■ Given passage
-- Opening Marker --
A computer-implemented method for tracking a communication device moving through an indoor environment; the method includes: i) obtaining channel impulse responses, CIRs, between the communication device and anchor devices along multiple propagation paths; ii) determining an a priori distribution of the location of the communication device within the environment; iii) determining from the channel impulse responses conditional distributions of the range-related measurements conditioned on a range between a potential location of the communication device within the a priori distribution and the respective anchor devices along respective line of sight, LoS, and first order propagation paths; and iv) estimating the location of the communication device as the potential location for which a combination of the a priori distribution and the conditional distributions is maximized.

Claims

exact text as granted — not AI-modified
1 . A computer-implemented method for tracking a communication device moving through an indoor environment; the method comprising:
 obtaining channel impulse responses, CIRs, between the communication device and anchor devices along multiple propagation paths;   determining an a priori distribution of the location of the communication device within the environment;   determining from the channel impulse responses conditional distributions of the range-related measurements conditioned on a range between a potential location of the communication device within the a priori distribution and the respective anchor devices along respective line of sight, LoS, and first order propagation paths; and   estimating the location of the communication device as the potential location for which a combination of the a priori distribution and the conditional distributions is maximized.   
     
     
         2 . The method according to  claim 1 , wherein the determining the a priori distribution is based on a previous estimated location of the communication device, a previous estimated velocity of the communication device, and an error distribution. 
     
     
         3 . The method according to  claim 2 , wherein the error distribution is a zero-mean Gaussian velocity error of the previous estimated velocity. 
     
     
         4 . The method according to  claim 1 , wherein the determining an a priori distribution further comprises generating K particles as potential locations according to the a priori distribution. 
     
     
         5 . The method according to  claim 4 , wherein the determining the conditional distributions further comprises calculating ranges between the K particles and the respective anchor devices along the respective LoS and first order propagation paths. 
     
     
         6 . The method according to  claim 5 , wherein the determining the conditional distributions further comprises, mapping, for the respective anchor devices and respective propagation paths, the calculated ranges onto the respective CIRs, and normalizing the so-obtained CIR portions thereby obtaining the conditional distributions.
-- Closing Marker --
■ Goal of the exercise
List the three things on which claim 2 of the patent text about tracking a communication device indoors bases the determining of the a priori distribution.

■ Given data
-- Opening Marker --
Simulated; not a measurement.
{"material": "Pm-3m Ba₃SnO(100) on I-42d CaGeN₂(001)", "family": "metals on semiconductors and insulators", "design": {"substrate": "CaGeN2", "film": "Ba3SnO", "fit": 1}, "method": "One abrupt interface between two stoichiometric slabs in vacuum, at 0 K, with the film strained to the substrate. Indices are on the axes of each space group's standard setting. Each crystal was relaxed beforehand in r²SCAN+rVV10 in VASP. The learned potential PET-MAD ranked its faces and endings, and with D3 chose the arrangement, and but for magnetic metals and some other magnets set the film's thinning and inner displacements and each slab's far face, which DFT holds as they are. r²SCAN+rVV10 in our DFT code (PAW, 480 eV, dipole correction) relaxed up to 6 Å on each side of the interface, and the same atoms of each slab alone, for up to three pairs of endings. The values are those of the pair with the highest work of separation less the cost of its two cuts, which is the potential's less what the bare slabs gain in DFT. Band edges are those of the unstrained bulk crystals in HSE06, plus any spin–orbit shift from r²SCAN in VASP, lined up by the atoms' potentials in each slab's middle, and followed to the interface along any field there.", "check_against_measurements": {"summary": "The barriers were compared with published measurements on 249 pairs, whatever face was measured and with a pair's two barriers related by its measured gap, and were 0.45 eV off for electrons and 0.53 for holes (root mean square), with the largest misses on wide gaps. Their differences between two substrates under one metal beat predicting none, though for electrons only narrowly without the gaps of over 5 eV, but those between two metals on one substrate didn't: they were 0.44 eV off against 0.38, though 70% of those measured at 0.2 eV or more had the right sign. The works were compared with those of 62 pairs, mostly from liquid drops on ceramics or glass and then raised by 28% (the median by which the solid metals' calculated surface energies exceed their liquids' measured surface tensions), and were 0.76 J/m² too high on average, most of all on nitrides, SiC and diamond, and their differences were worse than predicting none (1.04 against 0.54 J/m²). The dipole is unchecked. Where two metals' barriers were calculated to differ by 0.65 eV or more, the measured difference was typically a third of that, so a ranking of metals is the calculation's, and may not hold in real contacts. The 25 electron barriers that were calculated at 0.6 eV or less, with 1.5 eV or more for holes, were 0.5 eV too low on average. About a fifth of the library was added after this comparison: most of its magnets, ordered alloys and semimetals, every crystal of over 24 atoms, and those with Pr, Nd or a noble gas. Eleven electron barriers with those metals, seven of them Cr's, were then 0.77 eV off, or 0.43 without Cr on BN, which was 2.2 eV too low. Three more were stopped unfinished.", "properties": {"electron barrier": {"bar": "missed, with an error in a change of substrate of 0.63 eV, against a bar of 0.40 and 1.31 for predicting no change", "least_change_taken_as_resolved": "0.65 eV"}, "hole barrier": {"bar": "missed, with an error in a change of substrate of 0.80 eV, against a bar of 0.40 and 1.71 for predicting no change", "least_change_taken_as_resolved": "0.8 eV"}}, "failed": {"a barrier's change between two metals on one substrate": "an error of 0.44 eV, against a bar of 0.40 and 0.38 for predicting no change", "work of separation": "an error in a change of 1.04 J/m², against a bar of 0.45 and 0.54 for predicting no change"}}, "known_limit": "Against measurements of liquid metals on crystals with a gap, this method's works of separation did worse than predicting no change. They are those of ideal, clean faces, and can be many times the measured ones, above all on diamond, SiC and nitrides.", "warnings": ["Nothing tests how far the two crystals would react in time, or whether this interface could be grown. Other faces, endings or oxygen contents can give very different values."], "caution": "Some of these results are doubtful; see the notes after them.", "substrate": {"formula": "CaGeN2", "space_group": "I-42d", "lattice_lengths_A": [5.435, 5.435, 7.067], "face": "(001)", "cells_in_the_ending": 1, "outer_planes_before_relaxing": "N, CaGe at 0.9 Å, N₂ at 1.8 Å, CaGe at 2.7 Å (the cut goes through a plane of N₂, and leaves it partly filled, with N)", "on_the_relaxed_bare_face": "each element's outermost atom lies at a depth of 0.0 Å for N, 0.4 Å for Ca and 0.7 Å for Ge", "hse06_gap_eV": 4.01, "r2scan_rvv10_gap_without_spin_orbit_coupling_eV": 3.28, "spin_orbit_coupling_included": true, "bare_ionisation_energy_eV": 5.29, "bare_electron_affinity_eV": 1.28}, "film": {"formula": "Ba3SnO", "space_group": "Pm-3m", "lattice_lengths_A": [5.438, 5.438, 5.438], "face": "(100)", "cells_in_the_ending": 1, "outer_planes_before_relaxing": "Ba₂O, BaSn at 2.7 Å", "on_the_relaxed_bare_face": "each element's outermost atom lies at a depth of 0.0 Å for Ba, 0.2 Å for O and 2.6 Å for Sn", "note": "The lattice lengths are the unstrained crystal's, and the bare levels the strained film's.", "bare_work_function_eV": 2.63}, "fit": "1 cell of Ba₃SnO(100) on 1 of CaGeN₂(001), with [001] along [010], in 29.5 Å² and 59 atoms; the film is strained by −0.1% and −0.1% in the plane and +0.2% along its normal", "values": {"electron_barrier_eV": 2.71, "hole_barrier_eV": 1.3, "work_of_separation_J_per_m2": 2.09, "shortest_distance_across_A": 2.42, "interface_dipole_eV": -1.36}, "standard_errors": {}, "definitions": {"electron_barrier_eV": "The substrate's conduction edge less the Fermi level.", "hole_barrier_eV": "The Fermi level less the substrate's valence edge.", "work_of_separation_J_per_m2": "The energy to part the interface into two relaxed slabs, with the film still strained.", "shortest_distance_across_A": "The shortest distance between an atom of the substrate and one of the film.", "interface_dipole_eV": "How far joining raises the film's levels against the substrate's, from where a common vacuum level puts them."}, "search": ["the learned potential PET-MAD, with D3's dispersion, relaxed 32 placings of 2 pairs of endings, and has a work of separation of 2.00 J/m² for this one", "CaGeN₂ ends, before relaxing and in one cell of its face, in N, CaGe at 0.9 Å, N₂ at 1.8 Å, CaGe at 2.7 Å (the cut goes through a plane of N₂, and leaves it partly filled, with N)", "Ba₃SnO ends, before relaxing and in one cell of its face, in Ba₂O, BaSn at 2.7 Å"], "other_endings": ["in the same DFT with Ba₃SnO ending in BaSn, Ba₂O at 2.7 Å, which ranks 0.58 J/m² behind: electron barrier 1.57 eV, hole barrier 2.44 eV, dipole +0.16 eV and work of separation 1.51 J/m², with a bare work function of 3.00 eV for Ba₃SnO and Sn–N nearest across (its joined cell's furthest atom, of N, moved 0.48 Å)"], "bonding": "shortest distance across 2.42 Å (O–Ca, the film's atom first); contacts within 1.17 times their covalent radii and 0.7 Å of both atoms' shortest: O–Ca 3.4 per nm² at 2.42 Å, Ba–N 10.2 per nm² at 2.51–3.05 Å, Ba–Ge 6.8 per nm² at 3.33–3.38 Å", "structure": {"cell_A": [[5.435, 0.0, 0.0], [0.0, 5.435, 0.0], [0.0, 0.0, 48.0]], "symbols": "N Ca Ge N N Ca Ge N N Ca Ge N N Ca Ge N N Ca Ge N N Ca Ge N N Ca Ge N N Ca Ge N N Ca Ge N N Ca Ge N N Ca Ge N Ba Sn Ba Ba O Ba Sn Ba Ba O Ba Sn Ba Ba O", "substrate_atoms": 44, "positions_from_the_learned_potential_A": [[0.78, 1.96, 6.85], [2.79, 2.73, 7.23], [0.26, 0.45, 7.52], [4.09, 0.88, 8.32], [1.36, 4.58, 8.23], [0.1, 2.78, 9.17], [2.73, 5.41, 9.19], [3.63, 4.01, 10.01], [1.81, 1.28, 10.15], [5.41, 0.0, 10.97], [2.73, 2.69, 10.96], [1.35, 3.63, 11.81], [4.07, 1.78, 11.89], [2.72, 5.44, 12.73], [0.0, 2.72, 12.73], [0.93, 1.36, 13.61], [4.51, 4.08, 13.61], [2.72, 2.72, 14.5], [0.0, 5.44, 14.5], [4.08, 0.93, 15.38], [1.36, 4.51, 15.38], [0.0, 2.72, 16.26], [2.72, 5.44, 16.26], [3.65, 4.08, 17.15], [1.79, 1.36, 17.15], [0.0, 5.44, 18.03], [2.72, 2.72, 18.03], [1.36, 3.65, 18.91], [4.08, 1.79, 18.91], [2.72, 5.44, 19.8], [0.0, 2.72, 19.8], [0.93, 1.33, 20.63], [4.51, 4.05, 20.7], [2.61, 2.75, 21.62], [5.42, 0.01, 21.55], [4.0, 0.95, 22.27], [1.27, 4.57, 22.59], [5.28, 2.71, 23.38], [2.72, 0.11, 23.33], [3.61, 4.28, 24.33], [1.83, 1.56, 24.09], [0.18, 0.04, 25.0], [2.84, 2.75, 25.19], [4.42, 1.89, 25.55], [0.46, 5.31, 41.15], [3.19, 2.6, 40.68], [0.47, 2.6, 38.26], [3.19, 5.32, 38.26], [0.46, 5.31, 38.41], [0.47, 5.31, 35.55], [3.19, 2.6, 35.55], [0.47, 2.6, 32.83], [3.19, 5.31, 32.83], [0.47, 5.31, 32.83], [0.49, 5.29, 30.05], [3.17, 2.61, 30.24], [0.27, 2.64, 27.58], [3.09, 0.02, 27.1], [0.45, 5.25, 27.39]], "relaxed_positions_A": [[0.78, 1.96, 6.85], [2.79, 2.73, 7.23], [0.26, 0.45, 7.52], [4.09, 0.88, 8.32], [1.36, 4.58, 8.23], [0.1, 2.78, 9.17], [2.73, 5.41, 9.19], [3.63, 4.01, 10.01], [1.81, 1.28, 10.15], [5.41, 0.0, 10.97], [2.73, 2.69, 10.96], [1.35, 3.63, 11.81], [4.07, 1.78, 11.89], [2.72, 5.44, 12.73], [0.0, 2.72, 12.73], [0.93, 1.36, 13.61], [4.51, 4.08, 13.61], [2.72, 2.72, 14.5], [0.0, 5.44, 14.5], [4.08, 0.93, 15.38], [1.36, 4.51, 15.38], [0.0, 2.72, 16.26], [2.72, 5.44, 16.26], [3.65, 4.08, 17.15], [1.79, 1.36, 17.15], [0.0, 5.44, 18.03], [2.72, 2.72, 18.03], [1.36, 3.65, 18.91], [4.08, 1.79, 18.91], [2.72, 5.44, 19.8], [0.0, 2.72, 19.8], [0.93, 1.33, 20.64], [4.51, 4.04, 20.72], [2.62, 2.74, 21.59], [5.42, 0.01, 21.55], [4.01, 0.96, 22.3], [1.28, 4.58, 22.59], [5.3, 2.72, 23.35], [2.72, 0.11, 23.32], [3.62, 4.28, 24.33], [1.82, 1.56, 24.1], [0.18, 0.05, 24.99], [2.85, 2.74, 25.16], [4.41, 1.87, 25.58], [0.48, 5.29, 41.15], [3.2, 2.58, 40.68], [0.48, 2.58, 38.26], [3.2, 5.3, 38.26], [0.48, 5.29, 38.41], [0.48, 5.29, 35.55], [3.2, 2.58, 35.55], [0.48, 2.58, 32.83], [3.2, 5.29, 32.83], [0.48, 5.29, 32.83], [0.5, 5.28, 30.05], [3.19, 2.58, 30.26], [0.3, 2.62, 27.57], [3.11, -0.0, 27.11], [0.46, 5.25, 27.39]], "largest_force_eV_per_A": 0.04}, "notes_on_the_results": {"warnings": ["CaGeN₂'s bare levels, and so the dipole, are those of its partly filled plane, and may be far from a real surface's. So may the line-up, where the crystals hardly bond.", "Ba₃SnO has few states at its Fermi level, which its faces, strain or doping can therefore move, and it's calculated without spin–orbit coupling."]}, "run_times": ["structure search with the learned potential PET-MAD and D3 (59 atoms): 109 s on 16 vCPUs (Intel Xeon).", "r²SCAN+rVV10 potentials and edges of a bulk crystal in our DFT code (8 atoms): 5 s on 16 vCPUs (AMD EPYC).", "HSE06 band edges of a bulk crystal in our DFT code (8 atoms): 9 s on 16 vCPUs (Intel Xeon).", "r²SCAN+rVV10 relaxation of a slab in our DFT code, 2 runs (44 to 59 atoms): 35 to 194 s each on 16 vCPUs (AMD EPYC, Intel Xeon).", "r²SCAN+rVV10 single point of a slab in our DFT code (59 atoms): 307 s on 60 vCPUs (Intel Xeon).", "r²SCAN+rVV10 single point of a slab in our DFT code (44 atoms): 239 s on 16 vCPUs (Intel Xeon).", "r²SCAN+rVV10 relaxation of a slab in our DFT code, 3 runs (15 to 59 atoms): 70 to 635 s each on 16 vCPUs (AMD EPYC).", "r²SCAN+rVV10 single point of a slab in our DFT code, 2 runs (15 atoms): 86 to 94 s each on 16 vCPUs (AMD EPYC).", "r²SCAN+rVV10 single point of a slab in our DFT code (59 atoms): 821 s on 60 vCPUs (Intel Xeon)."]}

Converging and vibrating the structures again in a triple-zeta basis on every atom moved 21 smaller cases' barriers by 1.2 kJ/mol (1.4%) on average, and by at most 4. The forces leave out the grid's response. Adding it, on a finer grid, moved 34 structures' free energies by 0.3 kJ/mol on average (0.4% of a typical barrier), and by at most 3.", "separate_reactants": {"about": "The zero of every level is the cluster alone at 1 mol/L, and the etchant together with its waters at 1 mol/L, each in the continuum.", "cluster": {"centre": "Ge2", "centre's_charge": 0.85, "centre's_neighbours": [{"atoms": "Ge2–Si5", "group": "SiH₃, which leaves", "length_ang": 2.409, "bond_order": 0.93, "charge": 0.41}, {"atoms": "Ge2–O1", "group": "OH", "length_ang": 1.83, "bond_order": 0.74, "charge": -0.89, "hydrogen_bonds_accepted": 0, "angle_from_the_leaving_atom": 109}, {"atoms": "Ge2–O3", "group": "OH", "length_ang": 1.83, "bond_order": 0.74, "charge": -0.89, "hydrogen_bonds_accepted": 0, "angle_from_the_leaving_atom": 110}, {"atoms": "Ge2–Si4", "group": "SiH₃", "length_ang": 2.398, "bond_order": 0.96, "charge": 0.44, "angle_from_the_leaving_atom": 123}], "highest_filled_eV": -9.511, "lowest_empty_eV": 0.824}, "etchant_with_its_waters": {"molecules": "OCl⁻ + 3 H₂O", "highest_filled_eV": -9.177, "imaginary_modes_counted_as_real_per_cm": ["35i"]}}, "mechanism": "oxidation in several steps", "lowest_path_found": [{"point": "the reactants' complex", "molecules": "GeSi₂H₈O₂ + OCl⁻ + 3 H₂O", "free_energy_at_25_C_kJ_per_mol": {"ωB97M-V": 19.9, "PBE0-D3(BJ)": 15.9, "r²SCAN-D4": 11.6, "LC-ωPBE-D3(BJ)": 22.5, "ωB97M-V in C-PCM": 14.9}, "energy_without_thermal_terms_by_ωB97M-V_kJ_per_mol": -51.9, "centre": "Ge2", "centre's_charge": 0.84, "centre's_neighbours": [{"atoms": "Ge2–Si5", "group": "SiH₃, which leaves", "length_ang": 2.411, "bond_order": 0.93, "charge": 0.38}, {"atoms": "Ge2–O1", "group": "OH", "length_ang": 1.821, "bond_order": 0.77, "charge": -0.91, "hydrogen_bonds_accepted": 0, "angle_from_the_leaving_atom": 109}, {"atoms": "Ge2–O3", "group": "OH", "length_ang": 1.824, "bond_order": 0.74, "charge": -0.88, "hydrogen_bonds_accepted": 1, "angle_from_the_leaving_atom": 108}, {"atoms": "Ge2–Si4", "group": "SiH₃", "length_ang": 2.398, "bond_order": 0.96, "charge": 0.43, "angle_from_the_leaving_atom": 121}], "imaginary_modes_counted_as_real_per_cm": ["8i"]}, {"point": "saddle 1", "what": "Between the two ends of its descents, Si5–O6 forms.", "unstable_mode_per_cm": "45i", "that_mode_mostly_changes": ["Si5–O6"], "free_energy_at_25_C_kJ_per_mol": {"ωB97M-V": 36.1, "PBE0-D3(BJ)": 37.3, "r²SCAN-D4": 32.9, "LC-ωPBE-D3(BJ)": 43.6, "ωB97M-V in C-PCM": 28.8}, "energy_without_thermal_terms_by_ωB97M-V_kJ_per_mol": -43.3, "centre": "Ge2", "centre's_charge": 0.83, "centre's_neighbours": [{"atoms": "Ge2–Si5", "group": "SiH₃(O), which leaves", "length_ang": 2.399, "bond_order": 0.91, "charge": 0.46}, {"atoms": "Ge2–O1", "group": "OH", "length_ang": 1.853, "bond_order": 0.68, "charge": -0.87, "hydrogen_bonds_accepted": 1, "angle_from_the_leaving_atom": 108}, {"atoms": "Ge2–O3", "group": "OH", "length_ang": 1.827, "bond_order": 0.76, "charge": -0.91, "hydrogen_bonds_accepted": 0, "angle_from_the_leaving_atom": 113}, {"atoms": "Ge2–Si4", "group": "SiH₃", "length_ang": 2.406, "bond_order": 0.95, "charge": 0.41, "angle_from_the_leaving_atom": 125}], "other_changing_bonds": [{"atoms": "Si5–O6", "length_ang": 2.297, "bond_order": 0.17}], "other_imaginary_modes_counted_as_real_per_cm": ["16i"]}, {"point": "intermediate 1", "what": "an intermediate with the bond whole", "molecules": "GeSi₂H₈O₃Cl⁻ + 3 H₂O", "free_energy_at_25_C_kJ_per_mol": {"ωB97M-V": 33.4, "PBE0-D3(BJ)": 32.1, "r²SCAN-D4": 23.2, "LC-ωPBE-D3(BJ)": 45.3, "ωB97M-V in C-PCM": 26.0}, "energy_without_thermal_terms_by_ωB97M-V_kJ_per_mol": -47.6, "centre": "Ge2", "centre's_charge": 0.81, "centre's_neighbours": [{"atoms": "Ge2–Si5", "group": "SiH₃(O), which leaves", "length_ang": 2.447, "bond_order": 0.85, "charge": 0.51}, {"atoms": "Ge2–O1", "group": "OH", "length_ang": 1.836, "bond_order": 0.74, "charge": 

0.7273, 0.3095, 0.8087], ["Si", 0.3173, 0.4339, 0.9339], ["O", 0.3145, 0.5052, 0.5972], ["Si", 0.6584, 0.4995, 0.8641], ["Si", 0.3601, 0.4736, 0.6374], ["O", 0.5578, 0.576, 0.5835], ["O", 0.6114, 0.4005, 0.8845], ["Si", 0.8573, 0.3883, 0.6553]]}, "definitions": "The barrier for holes is the channel's valence edge less the insulator's, and that for electrons is the insulator's conduction edge less the channel's. By our own rule, the glass's valence edge passes over one filled level for every 20 anions, which in oxides usually puts it 0.2 to 0.7 eV under the highest, and with nitrogen can put it further. Its conduction edge passes over up to as many empty levels that are spread over fewer than ten atoms.", "notes_on_the_results": {"caveats": ["The channel has next to no gap in this calculation, and any that the real one has would lower the barrier for electrons."]}, "run_times": ["r²SCAN and HSE06 on the channel's crystal in our DFT code (8 atoms): 59 s on 16 vCPUs (AMD EPYC).", "melt, quench and vibrations of the glass with PET-MAD, 6 runs (117 atoms): 2,438 to 2,602 s each on 4 vCPUs (AMD EPYC).", "r²SCAN relaxation of the glass in our DFT code, 6 runs (117 atoms): 114 to 294 s each on 16 vCPUs (AMD EPYC, Intel Xeon).", "levels of the glass in our DFT code, once with HSE06 and twice with dielectric-dependent PBE0, 6 runs (117 atoms): 205 to 374 s each on 16 vCPUs (AMD EPYC, Intel Xeon).", "melt and quench of the insulator on the channel with PET-MAD, 10 runs (301 atoms): 887 to 1,749 s each on 16 vCPUs (AMD EPYC, Intel Xeon).", "r²SCAN relaxation of the stack in our DFT code, 10 runs (301 atoms): 329 to 1,142 s each on 16 vCPUs (AMD EPYC, Intel Xeon)."]}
-- Closing Marker --
■ Answer to this exercise
- A previous estimated location of the communication device
- A previous estimated velocity of the communication device
- An error distribution